News of the $2.3 billion loss UBS experienced at the hands of a rogue trader broke late on Thursday last week when the firm put out a short press release explaining that an incident occurred. The next day, law enforcement officials said they had arrested UBS trader Kweku Adoboli in London for fraud. Though UBS is not confirming Adoboli as the culprit, it did yesterday dribble out a bit more information about how the rogue trader acted.
"The positions taken were within the normal business flow of a large global equity trading house as part of a properly hedged portfolio," the company said in a statement. "However, the true magnitude of the risk exposure was distorted because the positions had been offset in our systems with fictitious, forward-settling, cash ETF positions, allegedly executed by the trader. These fictitious trades concealed the fact that the index futures trades violated UBS's risk limits."
UBS said the employee made unauthorized trades in S&P 500, DAX, and EuroStoxx index futures during the course of three months.
"If you look at what this trader has allegedly done, working in different roles inside the organizations, moving from what appears to have been a back-office role into a trading role, it seems like the combination of having the knowledge of how those internal systems work as well as having retained the access is what enabled this," says Jason Garbis, vice president of marketing for identity player Aveksa, who wonders if this was a case of Adoboli getting more access to systems than he should have been afforded during the transition. "Often organizations don't have very sophisticated or very rigorous mover processes. When someone changes from role A to role B, they very often don't have a program in place to detect this ad, then automatically set up what is called an access review to have the new manager look at and validate the access to critical applications."
Garbis believes this could end up being a wake-up signal for financial organizations to do a better job reviewing privileges among user roles and also instilling better segregation of duties.
"Even if all the access they have is appropriate or tied to their role, maybe someone in that role shouldn't have all that access -- for example, it would make sense to have a rule where someone can't execute a trade as well as approve that trade because it sets a very high-risk scenario," he says.
Until UBS releases more information, the industry can only speculate as to how its roles and access management systems were set up.

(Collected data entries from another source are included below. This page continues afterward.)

Simulation summary

compound & symmetry & system & theory & remark & result \\
\hline
Mg$_{5}$Pb & R32 & - & LDA (VWN) & doubtful & N(E) within ~0.4 eV of E$_{F}$ 0.477 states/eV per atom \\
RuSi2 & Fm-3m & - & PBEsol & - & N(E) within ~0.4 eV of E$_{F}$ 0.622 states/eV per atom \\
Heusler Co$_{2}$FeSi & - & vanadium at the iron position, substitution level 1/8 & PBEsol & doubtful & N(E) within ~0.4 eV of E$_{F}$ 0.842 states/eV per atom; spin polarisation of the electronic states near the Fermi level -35.80 % \\
HfTiC & R3m & phosphorus at the carbon position, doped with 8.33% phosphorus and biaxially strained by +0.5% in the (0001) plane & PBE & - & N(E) within ~0.4 eV of E$_{F}$ 0.612 states/eV per atom \\
MnP-type platinum silicide & - & neutral interstitial platinum, 32 atoms/cell & SCAN & - & N(E) within ~0.4 eV of E$_{F}$ 0.227 states/eV per atom \\
GaBNSb & Pmn2$_{1}$ & - & r2SCAN & - & N(E) within ~0.4 eV of E$_{F}$ 0.087 states/eV per atom \\
TiSnS$_{2}$Se$_{2}$ & P3m1 & phosphorus at the sulfur position (site 2 of 2), doped with 25% phosphorus & LDA & - & N(E) within ~0.4 eV of E$_{F}$ 0.338 states/eV per atom \\
GeAs$_{3}$ & Im$\bar{3}$m & - & PBEsol & doubtful & N(E) within ~0.4 eV of E$_{F}$ 0.377 states/eV per atom \\
CoNiIn$_{2}$ & P4/mmm & aluminum at the nickel position, doped with 25% aluminum & PBEsol & - & N(E) within ~0.4 eV of E$_{F}$ 0.573 states/eV per atom; spin polarisation of the electronic states near the Fermi level -23.67 %; M$_{tot}$ per cell 2.25 Bohr magnetons; largest atomic spin magnetic moment 0.691 Bohr magnetons \\
Si$_{2}$CGe & Pmm2 & - & PBEsol & - & N(E) within ~0.4 eV of E$_{F}$ 0.190 states/eV per atom \\
Ta$_{2}$PdSe$_{6}$ & - & chlorine at the selenium position (site 3 of 3) in a sheet, doped with 5.56% chlorine & optB88-vdW & - & N(E) within ~0.4 eV of E$_{F}$ 0.204 states/eV per atom \\
InGaNAs & R3m & neutral As-on-In antisite, 28-atom cell & PBE & - & N(E) within ~0.4 eV of E$_{F}$ 0.095 states/eV per atom \\
Ni2In-type MnNiGe & - & - & r2SCAN & - & N(E) within ~0.4 eV of E$_{F}$ 0.540 states/eV per atom; spin polarisation of the electronic states near the Fermi level -38.30 %; largest atomic spin magnetic moment 3.592 Bohr magnetons \\
TiTa$_{2}$Nb$_{2}$N$_{5}$ & C2/m & oxygen at the nitrogen position (next to 2 Nb, 3 Ta and 1 Ti), doped with 10% oxygen & PBEsol & - & N(E) within ~0.4 eV of E$_{F}$ 0.361 states/eV per atom \\
Ca$_{3}$ZnCu$_{2}$O$_{6}$ & P2/m & nitrogen at the oxygen position (site 3 of 4), doped with 16.7% nitrogen & PBE & - & N(E) within ~0.4 eV of E$_{F}$ 0.240 states/eV per atom \\
CoAgCu$_{2}$ & P3m1 & - & r2SCAN & - & N(E) within ~0.4 eV of E$_{F}$ 0.453 states/eV per atom; spin polarisation of the electronic states near the Fermi level -42.01 %; largest atomic spin magnetic moment 2.070 Bohr magnetons \\
Na$_{4}$MgAu & I422 & lithium at the magnesium position, substitution level 1/4 & PBEsol & - & N(E) within ~0.4 eV of E$_{F}$ 0.389 states/eV per atom \\
PbSi$_{4}$Ge$_{5}$ & I$\bar{4}$m2 & carbon at the germanium position (site 1 of 3), substitution level 1/25 & PBE & - & N(E) within ~0.4 eV of E$_{F}$ 0.140 states/eV per atom \\
NaPt$_{3}$B & P6/mmm & selenium at the boron position, doped with 25% selenium & PBEsol & - & N(E) within ~0.4 eV of E$_{F}$ 0.339 states/eV per atom \\
Mo$_{3}$Re & P4/mmm & tantalum at the molybdenum position (next to 8 Mo), doped with 8.33% tantalum & r2SCAN & - & N(E) within ~0.4 eV of E$_{F}$ 0.719 states/eV per atom \\
WZrS3Se & P3m1 & - & PBE+D3(BJ) & - & N(E) within ~0.4 eV of E$_{F}$ 0.227 states/eV per atom \\
Zr2Rh & I4/mcm & Ni substituting for Rh, 1 in 8 & LDA & - & N(E) within ~0.4 eV of E$_{F}$ 1.259 states/eV per atom \\
ordered Sn$_{0.5}$Ge$_{0.5}$ & Fmmm & at a (001) biaxial strain of +3% & LDA & - & N(E) within ~0.4 eV of E$_{F}$ 0.479 states/eV per atom \\
RhNi$_{5}$Al$_{6}$ & P4/mmm & - & LDA & - & N(E) within ~0.4 eV of E$_{F}$ 0.403 states/eV per atom \\
IrNiSi$_{2}$ & Pmn2$_{1}$ & platinum at the nickel position, doped with 12.5% platinum & PBE & - & N(E) within ~0.4 eV of E$_{F}$ 0.209 states/eV per atom \\
SrAg$_{2}$ & Imma & lanthanum at the strontium position, doped with 25% lanthanum & r2SCAN & - & N(E) within ~0.4 eV of E$_{F}$ 0.489 states/eV per atom \\
YCo2Ge2 & I4/mmm & Fe substituting for Co, 1 in 10 & PBEsol & - & N(E) within ~0.4 eV of E$_{F}$ 0.690 states/eV per atom \\
WC-type niobium nitride & - & - & PBE & - & N(E) within ~0.4 eV of E$_{F}$ 0.131 states/eV per atom \\
TiIrO$_{4}$ & Cmmm & - & PBE & - & N(E) within ~0.4 eV of E$_{F}$ 0.359 states/eV per atom \\
tetragonal zirconium trialuminide & - & zinc at the aluminum position (site 2 of 3), doped with 16.7% zinc & r2SCAN & - & N(E) within ~0.4 eV of E$_{F}$ 0.281 states/eV per atom \\
WAu$_{3}$ & Fm$\bar{3}$m & - & TPSS & doubtful & N(E) within ~0.4 eV of E$_{F}$ 0.864 states/eV per atom \\
PtCuAl$_{4}$ & P4/mmm & - & SCAN & - & N(E) within ~0.4 eV of E$_{F}$ 0.332 states/eV per atom \\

But experts say it is likely that the problems ran deeper than just identity management.
"What you really often see people do in these situations is they'll go and strengthen some point activity, and then it's sort of like a bunch of kids walking in the dark at night, and they've got all the flashlights focused on different rocks, but there's all these dark spots between their flashlights," says Brian Barnier, the author of The Operational Risk Handbook for Financial Companies, an ISACA volunteer and consultant for Value Bridge Advisors. "Identity is important, and you've got to think about roles because that's one of the classic things in an insider-trading incident is having authorization for too many roles. But it is also important that we not just go for identity and access management and be all over that without being concerned about all the other systems pieces involved. Otherwise, we'll have those big, dark spaces that some other rogue trader will be able to exploit."
According to securities fraud expert Louis Straney, no matter what kind of technology organizations is put in place, there is no replacement for actual human supervision. "As quickly as you develop an internal system that screens, filters, isolates, or identifies risk, someone will think of a workaround," says Straney, who has written several books on fraud in the financial markets. "It really all falls back on the supervision, and this is a massive failure to supervise the trading activity."
Straney believes that one potential lesson from this incident is that financial organizations don't do a good enough job trying to look for and anticipate the loopholes in identity and overall fraud prevention systems. He thinks that much like penetration testers look for network security holes, financial organizations should also have technical and business teams working to test business process and system flaws that would allow massive security lapses, such as the UBS incident.